DP: Is nuclear weapon delivery possible?

Von Hippel: People are skeptical about a starting-level country [like North Korea] having a weapon [small and light enough for a warhead].

DP: What's the next step for the United Nations, whose new Secretary-General is South Korea's foreign minister Ban Ki-Moon?

Von Hippel: The U.N. Security Council will get involved. The countries that were reluctant will ... crank up the pressure more, Japan in particular with their new prime minister. China might put more pressure to some degree.

DP: What is the future of nuclear nonproliferation?

Danspeckgruber: In earlier years, to be capable of detonating a nuclear device, it was supposed that you had to have a very developed and sophisticated scientific industrial base.
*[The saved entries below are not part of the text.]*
Relaxed point defects in TlCl (Cmcm)

Each is one defect in a periodic cell, named by the atoms that it adds and removes. Nearby atoms may have rearranged, and its site needn't be the most stable one. Unless it was free, the lattice is the bulk crystal's, which may come from another functional.

One Cl vacancy (Cl23Tl24, charge +1), relaxed in r2SCAN+rVV10:
47
Lattice="0 11.8748 0 12.3928 0 0 6.1964 5.9374 -9.5761" pbc="T T T"
Cl 10.272 7.57 -8.383
Cl 14.508 7.568 -8.378
Tl 10.309 10.537 -8.385
Tl 14.475 10.535 -8.381
Tl 6.197 10.84 -8.378
Cl 8.201 13.483 -8.382
Cl 12.39 13.533 -8.377
Cl 16.584 13.478 -8.377
Tl 8.283 16.462 -8.384
Tl 12.393 16.488 -8.384
Tl 16.507 16.459 -8.39
Tl 12.386 7.238 -6.052
Cl 10.3 4.287 -5.998
Cl 14.487 4.288 -6.003
Cl 4.173 10.202 -6.014
Cl 8.219 10.2 -6.013
Cl 12.389 10.21 -5.996
Tl 10.329 13.187 -6.009
Tl 14.451 13.186 -6.008
Cl 6.198 4.327 -5.941
Tl 4.101 7.235 -5.902
Tl 8.284 7.236 -5.896
Tl 6.195 13.286 -5.866
Cl 10.286 7.578 -3.66
Cl 14.493 7.571 -3.669
Tl 14.46 10.549 -3.655
Tl 10.318 10.557 -3.654
Tl 12.394 4.611 -3.605
Cl 6.195 7.577 -3.553
Tl 6.196 10.549 -3.595
Cl 12.389 13.511 -3.635
Tl 4.123 4.618 -3.537
Tl 8.281 4.625 -3.53
Cl 4.093 13.512 -3.523
Cl 8.297 13.519 -3.52
Tl 2.094 1.308 -1.283
Tl 10.295 1.306 -1.28
Tl 12.396 7.341 -1.315
Cl 2.026 4.276 -1.179
Cl 6.198 4.271 -1.197
Cl 10.371 4.269 -1.175
Tl 4.133 7.254 -1.172
Tl 8.252 7.252 -1.167
Cl 4.101 10.23 -1.192
Cl 8.285 10.225 -1.189
Cl 12.394 10.265 -1.249
Tl 6.195 1.3 -1.128

One Cl vacancy (Cl23Tl24, charge -1), relaxed in r2SCAN+rVV10:
47
Lattice="0 11.8748 0 12.3928 0 0 6.1964 5.9374 -9.5761" pbc="T T T"
Cl 10.304 7.626 -8.406
Cl 14.49 7.644 -8.371
Tl 10.324 10.608 -8.371
Tl 14.461 10.624 -8.4
Cl 12.394 13.549 -8.397
Cl 8.339 13.594 -8.378
Cl 16.44 13.593 -8.424
Tl 8.245 16.516 -8.369
Tl 12.388 16.535 -8.372
Tl 16.537 16.508 -8.374
Tl 6.185 9.983 -8.345
Tl 4.312 7.327 -6.168
Tl 8.005 7.326 -6.241
Tl 6.14 12.945 -6.209
Cl 6.165 4.219 -6.026
Cl 10.346 4.299 -5.98
Cl 14.439 4.282 -5.996
Cl 4.093 10.269 -5.958

Relaxed point defects in HfO2 (Pca21)

Each is one defect in a periodic cell, named by the atoms that it adds and removes. Nearby atoms may have rearranged, and its site needn't be the most stable one. Unless it was free, the lattice is the bulk crystal's, which may come from another functional.

Sc in place of one Hf atom (Hf31O64Sc, charge +1), loosely relaxed in r2SCAN:
96
Lattice="10.4936 0 0 5.2468 -10.0611 0 5.2468 0 -10.1195" pbc="T T T"
Hf 15.898 -8.88 -10.114
Hf 13.323 -6.074 -10.08
Hf 10.652 -3.86 -10.102
Hf 15.892 -3.803 -10.094
Hf 13.262 -1.166 -10.098
Sc 10.634 -9.135 -9.957
Hf 18.384 -6.131 -10.021
O 14.534 -9.872 -8.867
O 9.249 -4.84 -8.851
O 11.88 -0.175 -8.859
O 19.719 -9.955 -8.785
O 11.879 -5.222 -8.847
O 17.112 -5.185 -8.811
O 14.511 -4.837 -8.844
O 6.679 -0.248 -8.813
O 16.469 -7.84 -8.357
O 8.63 -7.252 -8.426
O 13.814 -7.208 -8.339
O 5.938 -2.865 -8.271
O 11.185 -2.86 -8.319
O 8.578 -2.171 -8.306
O 13.806 -2.212 -8.292
O 11.206 -7.926 -8.202
Hf 12.924 -8.879 -7.566
Hf 18.197 -8.905 -7.6
Hf 10.32 -6.23 -7.578
Hf 15.541 -6.211 -7.555
Hf 10.306 -1.176 -7.584
Hf 12.913 -3.852 -7.55
Hf 7.705 -3.824 -7.547
Hf 5.06 -1.197 -7.539
O 9.066 -9.874 -6.297
O 14.325 -9.881 -6.328
O 6.435 -5.212 -6.316
O 11.68 -5.231 -6.298
O 9.06 -4.861 -6.314
O 14.302 -4.853 -6.312
O 6.447 -0.191 -6.299
O 11.704 -0.195 -6.342
O 7.154 -7.874 -5.852
O 9.771 -7.214 -5.782
O 15.017 -7.204 -5.786
O 12.39 -2.864 -5.767
O 7.158 -2.845 -5.762
O 4.52 -2.178 -5.759
O 9.778 -2.186 -5.777
O 12.425 -7.9 -5.724
Hf 15.908 -8.894 -5.091
Hf 8.037 -6.225 -5.061
Hf 5.413 -3.845 -5.064
Hf 13.278 -1.19 -5.057
Hf 10.665 -8.886 -5.049
Hf 13.276 -6.207 -5.021
Hf 10.652 -3.859 -5.03
Hf 8.042 -1.156 -5.046
O 9.266 -9.875 -3.786
O 14.541 -9.857 -3.797
O 6.668 -5.192 -3.811
O 11.915 -5.221 -3.757
O 9.279 -4.85 -3.78
O 14.532 -4.807 -3.79
O 6.656 -0.185 -3.782
O 11.893 -0.195 -3.824
O 6.03 -7.859 -3.378
O 8.578 -7.22 -3.255
O 5.955 -2.84 -3.256
O 11.209 -7.872 -3.238
O 13.901 -7.208 -3.206
O 11.207 -2.864 -3.21
O 3.312 -2.174 -3.232
O 8.592 -2.152 -3.242
Hf 7.691 -8.947 -2.603
Hf 5.179 -6.16 -2.645
Hf 12.956 -8.884 -2.53
Hf 10.301 -6.206 -2.524
Hf 12.945 -3.867 -2.495
Hf 7.702 -3.816 -2.529
Hf 5.071 -1.172 -2.526
Hf 10.322 -1.149 -2.507
O 14.289 -9.885 -1.26
O 9.051 -9.836 -1.254
O 6.479 -5.136 -1.295
O 1.269 -0.207 -1.287
O 6.421 -0.16 -1.256
O 11.646 -5.214 -1.224
O 3.843 -5.087 -1.246
O 9.086 -4.786 -1.249
O 5.421 -7.365 -0.862
O 6.891 -7.697 -0.795
O 4.512 -2.214 -0.755
O 12.475 -7.849 -0.728
O 9.667 -7.226 -0.734
O 1.945 -2.909 -0.674
O 7.154 -2.833 -0.715
O 9.805 -2.128 -0.687
Hf 2.792 -1.169 0

Sc in place of one Hf atom (Hf63O128Sc, charge -1), relaxed in r2SCAN:
192
Lattice="0 10.0611 10.1195 0 10.0611 -10.1195 -10.4936 10.0611 0" pbc="T T T"
O -3.834 14.909 -8.851
O -6.454 15.277 -8.854
O -1.244 10.237 -8.843
O -9.072 19.911 -8.826
O -1.923 12.926 -8.296
O -7.163 17.942 -8.301
Hf -0.174 8.905 -7.601
Hf -2.788 11.225 -7.596
Hf -5.418 13.917 -7.585
Hf -8.046 16.269 -7.579
O -1.414 10.254 -6.316
O -4.043 14.905 -6.323
O -6.664 15.277 -6.323
O -9.292 19.934 -6.309
O -0.708 7.887 -5.774
O -3.326 12.236 -5.774
O -5.95 12.915 -5.778
O -0.704 12.925 -5.758
O -8.575 17.264 -5.77
O -3.333 17.266 -5.777
O -5.957 17.948 -5.774
O -8.568 22.29 -5.748
Hf -2.445 8.887 -5.054
Hf -5.07 11.234 -5.055
Hf -2.452 13.917 -5.05
Hf -5.076 16.267 -5.053
Hf -7.702 18.95 -5.052
Hf -7.697 13.917 -5.049
Hf -10.325 16.267 -5.049
Hf -10.32 21.3 -5.049
O -1.21 5.214 -3.792
O -3.826 9.876 -3.795
O -6.448 10.243 -3.797
O -1.205 10.249 -3.79
O -9.07 14.912 -3.794
O -3.83 14.909 -3.793
O -6.451 15.281 -3.793
O -1.204 15.278 -3.788
O -9.078 19.937 -3.786
O -3.832 19.934 -3.794
O -6.456 20.311 -3.792
O -9.079 24.968 -3.788
O -7.156 12.917 -3.253
O -1.918 17.942 -3.256
O -1.917 7.889 -3.244
O -4.537 12.236 -3.248
O -1.919 12.919 -3.241
O -9.791 17.27 -3.245
O -4.545 17.268 -3.246
O -7.169 17.95 -3.245
O -9.792 22.297 -3.236
O -7.17 22.981 -3.239
Hf -0.182 3.84 -2.502
Hf -2.8 6.206 -2.524
Hf -5.42 8.888 -2.521
Hf -0.173 8.889 -2.521
Hf -8.058 11.237 -2.505
Hf -2.796 11.235 -2.523
Hf -5.421 13.917 -2.523
Hf -0.175 13.919 -2.52
Hf -8.046 16.266 -2.522
Hf -2.797 16.271 -2.52
Hf -5.425 18.949 -2.523
Hf -8.047 21.298 -2.52
O -1.425 5.244 -1.262
O -4.037 9.875 -1.265
O -6.647 10.257 -1.264
O -1.419 10.25 -1.263
O -9.294 14.923 -1.265
O -4.042 14.905 -1.262
O -6.667 15.278 -1.265
O -1.421 15.275 -1.262
O -9.293 19.939 -1.261
O -4.064 19.939 -1.263
O -6.674 20.309 -1.263
O -9.291 24.963 -1.26
O -0.731 2.884 -0.735
O -3.335 7.211 -0.718
O -5.957 7.889 -0.719
O -0.707 7.895 -0.713
O -3.327 12.234 -0.717
O -8.559 12.262 -0.75
O -5.938 12.926 -0.713
O -0.707 12.917 -0.714
O -8.581 17.273 -0.717
O -3.336 17.266 -0.718
O -5.959 17.947 -0.715
O -0.707 17.935 -0.712
O -8.579 22.297 -0.712
O -3.342 22.293 -0.714
O -5.959 22.98 -0.717
O -8.572 27.312 -0.703
Hf -2.436 3.848 0.002
Hf -5.077 6.209 0.007
Hf -7.719 8.906 0.002
Hf -2.453 8.889 0.007
Hf -5.076 11.236 0.005
Sc -10.319 11.252 0.028
Hf -7.705 13.908 0.005
Hf -2.453 13.917 0.007
Hf -10.327 16.268 0.007
Hf -5.076 16.266 0.007
Hf -7.703 18.948 0.007
Hf -2.448 18.959 0.008
Hf -10.325 21.298 0.007
Hf -5.082 21.298 0.007
Hf -7.7 23.981 0.008
Hf -10.321 26.327 0.015
O -1.207 5.222 1.268
O -3.833 9.874 1.265
O -6.455 10.249 1.263
O -1.209 10.248 1.265
O -9.076 14.911 1.265
O -3.83 14.905 1.265
O -6.45 15.284 1.272
O -1.209 15.272 1.268
O -9.081 19.937 1.264
O -3.85 19.93 1.263
O -6.461 20.309 1.267
O -9.076 24.962 1.272
O -4.542 7.207 1.814
O -1.921 7.887 1.811
O -4.541 12.236 1.814
O -7.156 12.917 1.811
O -1.92 12.914 1.812
O -9.789 17.269 1.814
O -4.545 17.263 1.818
O -7.168 17.949 1.813
O -1.917 17.935 1.816
O -9.791 22.296 1.813
O -4.543 22.294 1.814
O -7.165 22.977 1.811
O -9.793 27.32 1.821
O -9.77 12.248 1.878
Hf -0.172 3.85 2.541
Hf -2.798 6.202 2.535
Hf -5.428 8.887 2.535
Hf -0.176 8.887 2.534
Hf -8.062 11.237 2.533
Hf -2.801 11.234 2.536
Hf -5.423 13.918 2.536
Hf -0.174 13.917 2.537
Hf -8.045 16.266 2.537
Hf -2.797 16.265 2.539
Hf -5.422 18.948 2.536
Hf -8.045 21.297 2.534
O -1.424 5.222 3.804
O -4.046 9.875 3.796
O -6.666 10.245 3.797
O -1.422 10.245 3.791
O -9.287 14.908 3.801
O -4.045 14.906 3.798
O -6.667 15.279 3.798
O -1.419 15.277 3.797
O -9.289 19.936 3.789
O -4.038 19.932 3.794
O -6.664 20.311 3.794
O -9.294 24.965 3.8
O -0.706 7.887 4.338
O -3.334 12.234 4.341
O -5.953 12.921 4.347
O -0.712 12.916 4.336
O -8.578 17.269 4.345
O -3.33 17.266 4.346
O -5.953 17.948 4.343
O -8.575 22.3 4.333
Hf -2.45 8.885 5.068
Hf -5.078 11.235 5.067
Hf -7.699 13.919 5.073
Hf -2.453 13.917 5.067
Hf -10.322 16.27 5.073
Hf -5.077 16.267 5.067
Hf -7.698 18.952 5.068
Hf -10.322 21.297 5.061
O -1.205 10.25 6.314
O -3.833 14.906 6.325
O -6.453 15.28 6.328
O -9.08 19.942 6.312
O -4.552 12.236 6.872
O -1.929 12.915 6.864
O -9.788 17.268 6.879
O -4.544 17.267 6.871
O -7.166 17.948 6.872
O -9.788 22.303 6.851
Hf -0.168 8.907 7.616
Hf -2.795 11.229 7.602
Hf -5.421 13.918 7.597
Hf -8.048 16.271 7.603
O -1.457 10.201 8.823
O -9.249 19.901 8.841
O -4.045 14.909 8.853
O -6.666 15.278 8.858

Then came 1998, out of the blue first India and then Pakistan made two detonations. [North Korea] could then offer their help to others who we really don't want to get it. North Korea will not be able to do much harm itself, but by offering technology to others.

Japan may in the future be much more likely to contemplate the capability of having nuclear weapons, meaning Japan could say, "We will get ready to have them." Japan has the technological sophistication and instruments to develop nuclear weapons within weeks.

Von Hippel: My main concern is what the reaction in Japan will be. Will they feel they have to reconsider their status as a nonnuclear weapon state? And if that were to happen, what would South Korea do? I'm worried about a regional domino effect.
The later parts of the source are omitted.